I do want to clarify if yall read my original post it was asking for Terry to email me. This was under the premise to ask questions. I did not ask to have HIS plan SENT to me. I do not want to get that personal.
But I do have some questions on the methodoligy of the steps he took. My intention is to pound it out step by step and hey I need all the help I can get. Have someone do it for me?? NO WAY! This is mine to do.
Now I am not above asking questions or clarification of those that have done it well. And now that I have your address … HMMMMMMMMM
Thank you again for taking the time to get a few steps ahead of my questions. I like that. Helps me when I am not sure if I am asking the right ones.
Re: I don’t agree with the limo… - Posted by Terry (Houston)
Posted by Terry (Houston) on March 22, 2001 at 08:25:41:
Doing what they do! How they sit, their mannerism, talk. Do they “SEE” as in I SEE what you are talking about. Then they are a visual person. Paint them a picture in their mind of what you want.
I HEAR what you are talking about means they are auditory.
When they fold their arm etc…
The list goes on and on…
Re: What the…HOW DID THAT HAPPEN!!! - Posted by Stacy (AZ)
Posted by Stacy (AZ) on March 21, 2001 at 10:59:09:
Ed how’d you do that?! I was typing a post to David regarding his line of credit, and when I posted it, you’re reply to me came up on my screen!? Now my post is gone! That’s the strangest thing I’ve ever seen…are you a psychic hacker? LOL
Ed, you are correct that I had too many irons in the fire over the past year. And, as you’ll recall, I had all my notes and materials from your “Lenders Workshop” stolen from a house I was rehabbing. But, when the student is ready, the teacher appears.
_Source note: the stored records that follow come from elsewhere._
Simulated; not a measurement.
{"formula": "AgBi2F12", "space_group": "P-1", "property": "shifts of the vibrations at Γ with pressure", "method": {"name": "harmonic modes at Γ, from force constants by displacements in r²SCAN+rVV10, in cells with 2% less and more volume, with the shape and atoms relaxed, in the same magnetic order", "program": "The DFT code, with our own scripts for the modes and their slopes", "known_error": "We haven't tested a magnet's slopes against measurement, but in 14 insulators without moments, half of 62 measured slopes, all under 10 cm⁻¹ per GPa, were met within 0.4."}, "notes": ["A Grüneisen parameter is −d ln ν/d ln V, and a slope is that times the frequency over the bulk modulus, both at zero pressure and 0 K.", "In our tests, two codes' Grüneisen parameters differed by up to 0.15 for lines above 170 cm⁻¹, and mostly by up to 0.4 for those from 90 to 150, and none under 90 was compared. For a line near 90 cm⁻¹ that pressure softens fast, they were −5.9 and −4.4.", "Polar modes are taken at their transverse frequencies.", "The cell's angles change too, so the axes' changes needn't add up to the volume's.", "The vibrations are calculated without spin–orbit coupling, which can shift them with such heavy atoms.", "The remaining notes are on the crystal's structure and ground state.", "Without a U, the gap in r²SCAN+rVV10 of a compound with moments on an open d shell can be several times too narrow.", "r²SCAN+rVV10 can choose the wrong magnetic order, or give one to a crystal that really has none."], "values": {"highest_mode_slope_cm-1_per_GPa": 3.3, "highest_mode_gruneisen_parameter": 0.13, "least_gruneisen_parameter_of_modes_from_50_cm-1": -0.1, "modes": [{"frequency_cm-1": 55, "symmetry": "Ag", "allowed_in": "Raman", "gruneisen_parameter": 1.2, "slope_cm-1_per_GPa": 2.8, "kinetic_energy_and_motion": "Bi 61%, F 39%"}, {"frequency_cm-1": 57, "symmetry": "Ag", "allowed_in": "Raman", "gruneisen_parameter": 2.0, "slope_cm-1_per_GPa": 4.8, "kinetic_energy_and_motion": "Bi 68%, F 32%"}, {"frequency_cm-1": 74, "symmetry": "Ag", "allowed_in": "Raman", "gruneisen_parameter": 2.4, "slope_cm-1_per_GPa": 7.7, "kinetic_energy_and_motion": "Bi 68%, F 32%"}, {"frequency_cm-1": 78, "symmetry": "Au", "allowed_in": "infrared", "gruneisen_parameter": 2.1, "slope_cm-1_per_GPa": 7.1, "kinetic_energy_and_motion": "F 70%, Ag 27%"}, {"frequency_cm-1": 85, "symmetry": "Au", "allowed_in": "infrared", "gruneisen_parameter": 1.4, "slope_cm-1_per_GPa": 5.1, "kinetic_energy_and_motion": "F 78%, Ag 20%"}, {"frequency_cm-1": 98, "symmetry": "Ag", "allowed_in": "Raman", "gruneisen_parameter": 1.5, "slope_cm-1_per_GPa": 6.4, "kinetic_energy_and_motion": "F 96%"}, {"frequency_cm-1": 103, "symmetry": "Au", "allowed_in": "infrared", "gruneisen_parameter": 0.8, "slope_cm-1_per_GPa": 3.4, "kinetic_energy_and_motion": "F 73%, Ag 26%"}, {"frequency_cm-1": 108, "symmetry": "Au", "allowed_in": "infrared", "gruneisen_parameter": 1.1, "slope_cm-1_per_GPa": 5.3, "kinetic_energy_and_motion": "F 75%, Ag 23%"}, {"frequency_cm-1": 108, "symmetry": "Ag", "allowed_in": "Raman", "gruneisen_parameter": 1.1, "slope_cm-1_per_GPa": 5.2, "kinetic_energy_and_motion": "F 96%"}, {"frequency_cm-1": 121, "symmetry": "Au", "allowed_in": "infrared", "gruneisen_parameter": -0.1, "slope_cm-1_per_GPa": -0.3, "kinetic_energy_and_motion": "F 68%, Ag 22%"}, {"frequency_cm-1": 136, "symmetry": "Au", "allowed_in": "infrared", "gruneisen_parameter": 1.1, "slope_cm-1_per_GPa": 6.4, "kinetic_energy_and_motion": "F 73%, Ag 25%"}, {"frequency_cm-1": 141, "symmetry": "Ag", "allowed_in": "Raman", "gruneisen_parameter": 0.7, "slope_cm-1_per_GPa": 4.3, "kinetic_energy_and_motion": "F 90%"}, {"frequency_cm-1": 152, "symmetry": "Ag", "allowed_in": "Raman", "gruneisen_parameter": 1.4, "slope_cm-1_per_GPa": 9.2, "kinetic_energy_and_motion": "F 98%"}, {"frequency_cm-1": 153, "symmetry": "Au", "allowed_in": "infrared", "gruneisen_parameter": 0.4, "slope_cm-1_per_GPa": 2.6, "kinetic_energy_and_motion": "F 72%, Bi 16%"}, {"frequency_cm-1": 160, "symmetry": "Ag", "allowed_in": "Raman", "gruneisen_parameter": 1.2, "slope_cm-1_per_GPa": 8.6, "kinetic_energy_and_motion": "F 95%"}, {"frequency_cm-1": 163, "symmetry": "Au", "allowed_in": "infrared", "gruneisen_parameter": 0.5, "slope_cm-1_per_GPa": 3.4, "kinetic_energy_and_motion": "F 76%, Ag 17%"}, {"frequency_cm-1": 168, "symmetry": "Ag", "allowed_in": "Raman", "gruneisen_parameter": 0.9, "slope_cm-1_per_GPa": 6.6, "kinetic_energy_and_motion": "F 92%"}, {"frequency_cm-1": 173, "symmetry": "Au", "allowed_in": "infrared", "gruneisen_parameter": 0.31, "slope_cm-1_per_GPa": 2.3, "kinetic_energy_and_motion": "F 70%, Bi 22%"}, {"frequency_cm-1": 184, "symmetry": "Au", "allowed_in": "infrared", "gruneisen_parameter": 0.27, "slope_cm-1_per_GPa": 2.2, "kinetic_energy_and_motion": "F 74%, Bi 21%"}, {"frequency_cm-1": 190, "symmetry": "Ag", "allowed_in": "Raman", "gruneisen_parameter": 0.68, "slope_cm-1_per_GPa": 5.5, "kinetic_energy_and_motion": "F 89%"}, {"frequency_cm-1": 198, "symmetry": "Au", "allowed_in": "infrared", "gruneisen_parameter": 0.57, "slope_cm-1_per_GPa": 4.8, "kinetic_energy_and_motion": "F 83%"}, {"frequency_cm-1": 213, "symmetry": "Au", "allowed_in": "infrared", "gruneisen_parameter": 0.96, "slope_cm-1_per_GPa": 8.8, "kinetic_energy_and_motion": "F 87%"}, {"frequency_cm-1": 219, "symmetry": "Ag", "allowed_in": "Raman", "gruneisen_parameter": 0.88, "slope_cm-1_per_GPa": 8.3, "kinetic_energy_and_motion": "F 94%"}, {"frequency_cm-1": 224, "symmetry": "Ag", "allowed_in": "Raman", "gruneisen_parameter": 0.76, "slope_cm-1_per_GPa": 7.3, "kinetic_energy_and_motion": "F 96%"}, {"frequency_cm-1": 233, "symmetry": "Au", "allowed_in": "infrared", "gruneisen_parameter": 1.17, "slope_cm-1_per_GPa": 11.7, "kinetic_energy_and_motion": "F 93%"}, {"frequency_cm-1": 244, "symmetry": "Ag", "allowed_in": "Raman", "gruneisen_parameter": 0.94, "slope_cm-1_per_GPa": 9.9, "kinetic_energy_and_motion": "F 98%"}, {"frequency_cm-1": 275, "symmetry": "Ag", "allowed_in": "Raman", "gruneisen_parameter": 0.44, "slope_cm-1_per_GPa": 5.2, "kinetic_energy_and_motion": "F 96%"}, {"frequency_cm-1": 297, "symmetry": "Ag", "allowed_in": "Raman", "gruneisen_parameter": 0.82, "slope_cm-1_per_GPa": 10.4, "kinetic_energy_and_motion": "F 93%"}, {"frequency_cm-1": 311, "symmetry": "Au", "allowed_in": "infrared", "gruneisen_parameter": 0.28, "slope_cm-1_per_GPa": 3.8, "kinetic_energy_and_motion": "F 77%, Ag 18%"}, {"frequency_cm-1": 335, "symmetry": "Au", "allowed_in": "infrared", "gruneisen_parameter": 0.87, "slope_cm-1_per_GPa": 12.6, "kinetic_energy_and_motion": "F 80%, Ag 17%"}, {"frequency_cm-1": 365, "symmetry": "Ag", "allowed_in": "Raman", "gruneisen_parameter": 0.14, "slope_cm-1_per_GPa": 2.2, "kinetic_energy_and_motion": "F 98%; stretches Bi–F"}, {"frequency_cm-1": 436, "symmetry": "Au", "allowed_in": "infrared", "gruneisen_parameter": 0.35, "slope_cm-1_per_GPa": 6.5, "kinetic_energy_and_motion": "F 94%; stretches Bi–F"}, {"frequency_cm-1": 473, "symmetry": "Ag", "allowed_in": "Raman", "gruneisen_parameter": 0.26, "slope_cm-1_per_GPa": 5.2, "kinetic_energy_and_motion": "F 98%; stretches Bi–F"}, {"frequency_cm-1": 477, "symmetry": "Au", "allowed_in": "infrared", "gruneisen_parameter": 0.3, "slope_cm-1_per_GPa": 6.2, "kinetic_energy_and_motion": "F 94%; stretches Bi–F"}, {"frequency_cm-1": 534, "symmetry": "Au", "allowed_in": "infrared", "gruneisen_parameter": 0.26, "slope_cm-1_per_GPa": 6.0, "kinetic_energy_and_motion": "F 96%; stretches Bi–F"}, {"frequency_cm-1": 538, "symmetry": "Ag", "allowed_in": "Raman", "gruneisen_parameter": 0.23, "slope_cm-1_per_GPa": 5.3, "kinetic_energy_and_motion": "F 97%; stretches Bi–F"}, {"frequency_cm-1": 573, "symmetry": "Au", "allowed_in": "infrared", "gruneisen_parameter": 0.03, "slope_cm-1_per_GPa": 0.8, "kinetic_energy_and_motion": "F 94%; stretches Bi–F"}, {"frequency_cm-1": 577, "symmetry": "Ag", "allowed_in": "Raman", "gruneisen_parameter": 0.01, "slope_cm-1_per_GPa": 0.2, "kinetic_energy_and_motion": "F 90%; stretches Bi–F"}, {"frequency_cm-1": 579, "symmetry": "Ag", "allowed_in": "Raman", "gruneisen_parameter": 0.1, "slope_cm-1_per_GPa": 2.5, "kinetic_energy_and_motion": "F 90%; stretches Bi–F"}, {"frequency_cm-1": 581, "symmetry": "Au", "allowed_in": "infrared", "gruneisen_parameter": 0.09, "slope_cm-1_per_GPa": 2.2, "kinetic_energy_and_motion": "F 89%; stretches Bi–F"}, {"frequency_cm-1": 592, "symmetry": "Au", "allowed_in": "infrared", "gruneisen_parameter": 0.15, "slope_cm-1_per_GPa": 3.9, "kinetic_energy_and_motion": "F 92%; stretches Bi–F"}, {"frequency_cm-1": 596, "symmetry": "Ag", "allowed_in": "Raman", "gruneisen_parameter": 0.13, "slope_cm-1_per_GPa": 3.3, "kinetic_energy_and_motion": "F 90%; stretches Bi–F"}], "bulk_modulus_GPa": 23, "percent_change_of_axes_for_1_percent_of_volume": {"a": 0.5, "b": 0.3, "c": 0.26}}, "structure": {"cell": {"a": 5.022, "b": 5.493, "c": 8.687, "alpha": 76.87, "beta": 89.71, "gamma": 66.81}, "sites": [["Ag", "1a", 0, 0, 0], ["Bi", "2i", 0.2293, 0.5283, 0.7188], ["F", "2i", 0.1854, 0.2384, 0.2785], ["F", "2i", 0.1668, 0.2657, 0.6167], ["F", "2i", 0.1946, 0.2806, 0.9344], ["F", "2i", 0.2959, 0.7486, 0.8712], ["F", "2i", 0.3133, 0.7605, 0.5342], ["F", "2i", 0.3457, 0.7027, 0.2207]], "relaxed_in": "r²SCAN+rVV10", "starting_structure": "a measured one from the Crystallography Open Database"}, "ground_state": {"method": "r²SCAN+rVV10", "program": "dft", "energy_above_hull_meV_per_atom": 0, "magnetic_order": "antiferromagnetic"}, "notes_on_the_results": {"notes": ["A separate calculation of its harmonic spectrum, by frozen waves, found no imaginary mode at its own wavevectors.", "The remaining notes are on the crystal's structure and ground state.", "Its volume ends 6% smaller than in the measured structure from which it began. The calculation leaves out thermal and zero-point expansion."]}, "run_times": {"this_property": ["r²SCAN+rVV10 relaxation in a fixed cell, 11 runs (30 atoms, 112 k-points, spin-polarised): from 50 s (2 steps) to 2.1 min (7 steps) on 16 vCPUs (AMD EPYC), summing to 15 min.", "r²SCAN+rVV10 finite-difference Γ-point phonons with their ground state, 4 runs (30 atoms, spin-polarised): from 16 min (60 k-points) to 96 min (240 k-points) on 16 vCPUs, summing to 4.0 h.", "Together these used 68 vCPU-hours."]}}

["C", 0.6667, 0.6667, 0.3263], ["C", 0.8333, 0.0, 0.3263], ["C", 0.6667, 0.1667, 0.3263], ["C", 0.8333, 0.5, 0.3263], ["C", 0.0, 0.8333, 0.3263], ["C", 0.0, 0.3333, 0.3263], ["H", 0.1667, 0.6667, 0.3054], ["H", 0.3333, 0.0, 0.3054], ["H", 0.1667, 0.1667, 0.3054], ["H", 0.3333, 0.5, 0.3054], ["H", 0.5, 0.8333, 0.3054], ["H", 0.5, 0.3333, 0.3054], ["H", 0.6667, 0.6667, 0.3054], ["H", 0.8333, 0.0, 0.3054], ["H", 0.6667, 0.1667, 0.3054], ["H", 0.8333, 0.5, 0.3054], ["H", 0.0, 0.8333, 0.3054], ["H", 0.0, 0.3333, 0.3054], ["Si", 0.0005, 0.5003, 0.0001], ["Si", 0.1682, 0.8331, 0.9989], ["Si", 0.9981, 0.9968, 0.9987], ["Si", 0.1639, 0.3315, 0.0083], ["Si", 0.3275, 0.6617, 0.9995], ["Si", 0.3333, 0.1764, 0.9989], ["Si", 0.5025, 0.5019, 0.9996], ["Si", 0.6672, 0.8309, 0.9996], ["Si", 0.5012, 0.9983, 0.9982], ["Si", 0.6646, 0.3321, 0.999], ["Si", 0.8347, 0.6674, 0.9998], ["Si", 0.8334, 0.1634, 0.9984], ["C", 0.166, 0.6668, 0.0123], ["C", 0.3347, 0.0045, 0.0103], ["C", 0.1635, 0.1641, 0.0126], ["C", 0.3333, 0.4987, 0.0126], ["C", 0.4976, 0.83, 0.0113], ["C", 0.5007, 0.3353, 0.0121], ["C", 0.6671, 0.6662, 0.0124], ["C", 0.8335, 0.9991, 0.0117], ["C", 0.6674, 0.1655, 0.011], ["C", 0.8327, 0.4984, 0.0119], ["C", 0.0024, 0.8338, 0.0119], ["C", 0.997, 0.3315, 0.0126], ["Si", 0.1664, 0.6676, 0.049], ["Si", 0.3341, 0.0012, 0.0481], ["Si", 0.1659, 0.165, 0.05], ["Si", 0.3343, 0.5005, 0.05], ["Si", 0.4994, 0.8331, 0.0485], ["Si", 0.5009, 0.3337, 0.0489], ["Si", 0.667, 0.6664, 0.049], ["Si", 0.8328, 0.9993, 0.0486], ["Si", 0.6664, 0.1658, 0.0483], ["Si", 0.833, 0.5, 0.0487], ["Si", 0.0001, 0.8332, 0.0487], ["Si", 0.9983, 0.3326, 0.05], ["C", 0.1667, 0.5, 0.0614], ["C", 0.3333, 0.8333, 0.0614], ["C", 0.1667, 1.0, 0.0614], ["C", 0.3333, 0.3333, 0.0614], ["C", 0.5, 0.6667, 0.0614], ["C", 0.5, 0.1667, 0.0614], ["C", 0.6667, 0.5, 0.0614], ["C", 0.8333, 0.8333, 0.0614], ["C", 0.6667, 1.0, 0.0614], ["C", 0.8333, 0.3333, 0.0614], ["C", 0.0, 0.6667, 0.0614], ["C", 0.0, 0.1667, 0.0614], ["Si", 0.1667, 0.5, 0.0984], ["Si", 0.3333, 0.8333, 0.0984], ["Si", 0.1667, 1.0, 0.0984], ["Si", 0.3333, 0.3333, 0.0984], ["Si", 0.5, 0.6667, 0.0984], ["Si", 0.5, 0.1667, 0.0984], ["Si", 0.6667, 0.5, 0.0984], ["Si", 0.8333, 0.8333, 0.0984], ["Si", 0.6667, 1.0, 0.0984], ["Si", 0.8333, 0.3333, 0.0984], ["Si", 0.0, 0.6667, 0.0984], ["Si", 0.0, 0.1667, 0.0984], ["C", 0.1667, 0.6667, 0.1107], ["C", 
4.74, 18.53], [3.29, 4.74, 18.53], [6.06, 10.57, 18.54], [3.04, 10.57, 18.54], [1.52, 2.06, 18.88], [1.52, 3.98, 18.9], [1.53, 9.47, 18.95], [1.54, 7.94, 19.15], [4.53, 2.77, 19.46], [4.56, 8.25, 19.54], [0.28, 7.49, 19.94], [2.8, 7.49, 19.93], [6.05, 1.77, 19.92], [3.02, 1.78, 19.97], [5.98, 5.62, 20.34], [2.98, 5.61, 20.33], [5.87, 11.36, 20.27], [3.36, 11.37, 20.32], [1.58, 10.64, 20.49], [1.44, 4.64, 20.94], [4.63, 10.92, 21.06], [4.64, 9.39, 21.31], [4.5, 3.41, 21.61], [4.42, 5.49, 21.61], [0.12, 8.31, 21.67], [3.11, 8.19, 21.81], [0.2, 2.56, 21.63], [2.72, 2.62, 21.69], [1.43, 3.45, 21.94], [1.64, 9.4, 21.81], [4.69, 0.12, 22.45], [4.24, 5.65, 23.14], [5.45, 6.48, 23.68], [2.95, 6.44, 23.47], [0.21, 1.05, 22.67], [3.13, 1.13, 22.68], [1.32, 3.89, 23.39], [1.17, 5.67, 23.63], [1.72, 0.08, 23.17], [1.79, 10.03, 23.2], [4.25, 4.22, 23.73], [4.81, 9.95, 23.42], [0.53, 9.51, 23.95], [3.08, 9.53, 23.81], [0.97, 3.67, 25.36], [3.76, 9.41, 25.66], [2.41, 2.57, 48.87], [3.94, 11.28, 46.8], [2.43, 2.66, 46.93], [0.91, 11.28, 46.8], [5.46, 2.66, 46.8], [0.89, 3.7, 46.34], [2.43, 0.78, 46.32], [3.97, 3.7, 46.35], [5.46, 0.82, 46.39], [0.92, 3.71, 44.34], [2.43, 0.85, 44.33], [3.93, 3.71, 44.34], [5.46, 0.84, 44.33], [3.95, 11.31, 43.75], [2.43, 2.7, 43.73], [0.91, 11.31, 43.76], [5.46, 2.69, 43.76], [3.94, 11.28, 41.78], [2.43, 2.67, 41.78], [0.91, 11.28, 41.78], [5.46, 2.67, 41.78], [0.91, 3.68, 41.13], [2.43, 0.81, 41.13], [3.94, 3.68, 41.13], [5.46, 0.81, 41.13], [0.91, 3.71, 39.18], [2.43, 0.84, 39.18], [3.94, 3.71, 39.18], [5.46, 0.84, 39.18], [3.94, 11.31, 38.54], [2.43, 2.69, 38.54], [0.91, 11.31, 38.54], [5.46, 2.69, 38.54], [3.94, 11.28, 36.59], [2.43, 2.67, 36.59], [0.91, 11.28, 36.59], [5.46, 2.67, 36.59], [0.91, 3.68, 35.94], [2.43, 0.81, 35.94], [3.94, 3.68, 35.94], [5.46, 0.81, 35.94], [0.91, 3.71, 33.99], [2.43, 0.84, 33.99], [3.94, 3.71, 33.99], [5.46, 0.84, 33.99], [3.94, 11.31, 33.35], [2.43, 2.69, 33.35], [0.91, 11.31, 33.35], [5.46, 2.69, 33.35], [3.94, 11.28, 31.4], [2.43, 2.67, 31.4], [0.91, 11.28, 31.4], [5.46, 2.67, 31.4], [0.91, 3.68, 30.76], [2.43, 0.81, 30.76], [3.94, 3.68, 30.76], [5.46, 0.81, 30.76], [0.93, 3.72, 28.8], [2.43, 0.85, 28.8], [3.95, 3.7, 28.81], [5.45, 0.85, 28.8], [3.94, 11.28, 28.18], [2.43, 2.73, 28.09], [0.91, 11.3, 28.27], [5.48, 2.74, 28.12], [3.95, 11.3, 26.21], [2.48, 2.67, 26.13], [0.9, 11.29, 26.28], [5.5, 2.7, 26.16], [2.44, 0.84, 25.9], [3.99, 3.72, 25.61], [5.43, 0.87, 25.98], [5.44, 8.32, 48.87], [0.91, 5.53, 46.8], [5.46, 8.41, 46.93], [3.94, 5.53, 46.8], [2.43, 8.41, 46.8], [3.92, 9.45, 46.34], [5.46, 6.53, 46.32], [0.93, 9.45, 46.35], [2.43, 6.56, 46.39], [3.95, 9.46, 44.34], [5.46, 6.6, 44.33], [0.9, 9.46, 44.34], [2.43, 6.59, 44.33], [0.92, 5.57, 43.75], [5.46, 8.44, 43.73], [3.94, 5.57, 43.76], [2.43, 8.44, 43.76], [0.91, 5.54, 41.78], [5.46, 8.41, 41.78], [3.94, 5.54, 41.78], [2.43, 8.41, 41.78], [3.94, 9.43, 41.13], [5.46, 6.56, 41.13], [0.91, 9.43, 41.13], [2.43, 6.56, 41.13], [3.94, 9.45, 39.18], [5.46, 6.58, 39.18], [0.91, 9.45, 39.18], [2.43, 6.58, 39.18], [0.91, 5.56, 38.54], [5.46, 8.44, 38.54], [3.94, 5.56, 38.54], [2.43, 8.44, 38.54], [0.91, 5.54, 36.59], [5.46, 8.41, 36.59], [3.94, 5.54, 36.59], [2.43, 8.41, 36.59], [3.94, 9.43, 35.94], [5.46, 6.56, 35.94], [0.91, 9.43, 35.94], [2.43, 6.56, 35.94], [3.94, 9.45, 33.99], [5.46, 6.58, 33.99], [0.91, 9.45, 33.99], [2.43, 6.58, 33.99], [0.91, 5.56, 33.35], [5.46, 8.44, 33.35], [3.94, 5.56, 33.35], [2.43, 8.44, 33.35], [0.91, 5.54, 31.4], [5.46, 8.41, 31.4], [3.94, 5.54, 31.4], [2.43, 8.41, 31.4], [3.94, 9.43, 30.76], [5.46, 6.56, 30.76], [0.91, 9.43, 30.76], [2.43, 6.56, 30.76], [3.92, 9.46, 28.84], [5.48, 6.57, 28.82], [0.88, 9.45, 28.83], [2.43, 6.57, 28.82], [0.93, 5.56, 28.07], [5.4, 8.42, 28.17], [3.96, 5.56, 28.22], [2.41, 8.43, 28.19], [0.95, 5.58, 26.09], [5.32, 8.4, 26.27], [3.97, 5.55, 26.26], [2.32, 8.4, 26.31], [5.5, 6.62, 25.73], [0.79, 9.36, 25.85], [2.47, 6.63, 25.81]], "relaxed_positions_A": [[1.07, 6.68, 7.37], [0.06, 11.14, 7.6], [5.95, 5.17, 7.24], [3.32, 5.08, 7.13], [1.61, 4.28, 7.38], [1.44, 10.07, 7.76], [4.6, 4.74, 7.88], [4.65, 3.21, 8.17], [4.41, 8.63, 8.12], [4.5, 10.52, 8.16], [5.95, 2.37, 9.06], [3.2, 2.22, 8.71], [0.17, 7.98, 8.48], [2.63, 7.9, 8.39], [1.45, 8.86, 8.66], [1.59, 3.15, 8.9], [4.54, 5.44, 9.29], [4.52, 11.19, 9.53], [5.83, 0.56, 9.58], [3.32, 0.65, 9.73], [6.0, 6.49, 9.74], [3.03, 6.47, 9.63], [1.52, 9.35, 10.14], [1.56, 11.27, 10.02], [1.5, 5.36, 10.17], [1.54, 3.83, 10.3], [4.54, 10.15, 10.66], [4.54, 4.23, 10.72], [0.25, 3.31, 10.98], [2.78, 3.37, 11.1], [6.06, 9.07, 11.19], [3.03, 9.07, 11.2], [6.06, 1.44, 11.47], [3.03, 1.49, 11.47], [5.82, 7.21, 11.53], [3.29, 7.21, 11.51], [1.53, 6.46, 11.86], [1.51, 0.45, 11.98], [4.55, 6.75, 12.28], [4.55, 5.22, 12.44], [4.55, 10.73, 12.54], [4.55, 1.15, 12.56], [0.01, 4.14, 12.89], [3.02, 4.14, 12.89], [0.26, 9.96, 12.91], [2.78, 9.96, 12.91], [1.52, 10.84, 13.06], [1.52, 5.22, 13.35], [4.55, 7.42, 13.68], [4.55, 1.8, 13.96], [5.81, 2.67, 14.11], [3.29, 2.67, 14.11], [6.06, 8.5, 14.13], [3.04, 8.5, 14.13], [1.52, 11.48, 14.46], [1.52, 1.91, 14.48], [1.52, 7.41, 14.58], [1.52, 5.88, 14.74], [4.55, 0.69, 15.04], [4.55, 6.21, 15.16], [0.26, 5.43, 15.51], [2.78, 5.43, 15.51], [0.01, 11.14, 15.58], [3.02, 11.14, 15.58], [6.06, 3.56, 15.86], [3.04, 3.56, 15.86], [5.81, 9.27, 15.93], [3.29, 9.27, 15.93], [1.52, 8.49, 16.28], [1.52, 2.52, 16.4], [4.55, 8.82, 16.7], [4.55, 7.29, 16.86], [4.55, 1.31, 16.95], [4.55, 3.22, 16.98], [0.01, 6.21, 17.31], [3.02, 6.21, 17.31], [0.26, 0.54, 17.33], [2.78, 0.54, 17.33], [1.52, 1.42, 17.48], [1.52, 7.28, 17.76], [4.55, 9.49, 18.09], [4.55, 3.86, 18.38], [5.81, 4.74, 18.53], [3.29, 4.74, 18.53], [6.06, 10.57, 18.54], [3.04, 10.57, 18.54], [1.52, 2.06, 18.88], [1.52, 3.98, 18.9], [1.53, 9.47, 18.95], [1.54, 7.94, 19.16], [4.53, 2.77, 19.45], [4.56, 8.27, 19.58], [0.28, 7.49, 19.95],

And I guess you just appeared (in a very eerie way).
Yes, I’ll jump at the chance to work with you now that the timing is right, and I appreciate the fact that you are offering help even though the mentoring period is long expired.
Remember I asked about a replacement set of the workshop materials several months ago? I never received them. Could you send me a copy?
I’ll be calling soon.
How About Me? - Posted by Rob
Posted by Rob on March 20, 2001 at 11:02:46:
I like one too. Ctabc@hotmail.com
and the point is?.. - Posted by Ben (NJ)
Posted by Ben (NJ) on March 22, 2001 at 12:07:07:
I’m confused. So mimicking the banker is supposed to
give me some kind of negotiating edge? Sorry, sounds like nonsense to me.
Me too please. - Posted by Wayne
Posted by Wayne on March 20, 2001 at 12:15:54:
Re: and the point is?.. - Posted by Alan in Houston
Posted by Alan in Houston on March 22, 2001 at 23:22:57:
Ben, this is an old salesman trick. If the banker (seller, buyer) leans forward you lean forward. If they lean back you lean back. You do this with subtleness.
People will become comfortable with you. When I sold cars we were taught this by all the major automakers in their salesman schools. It really works!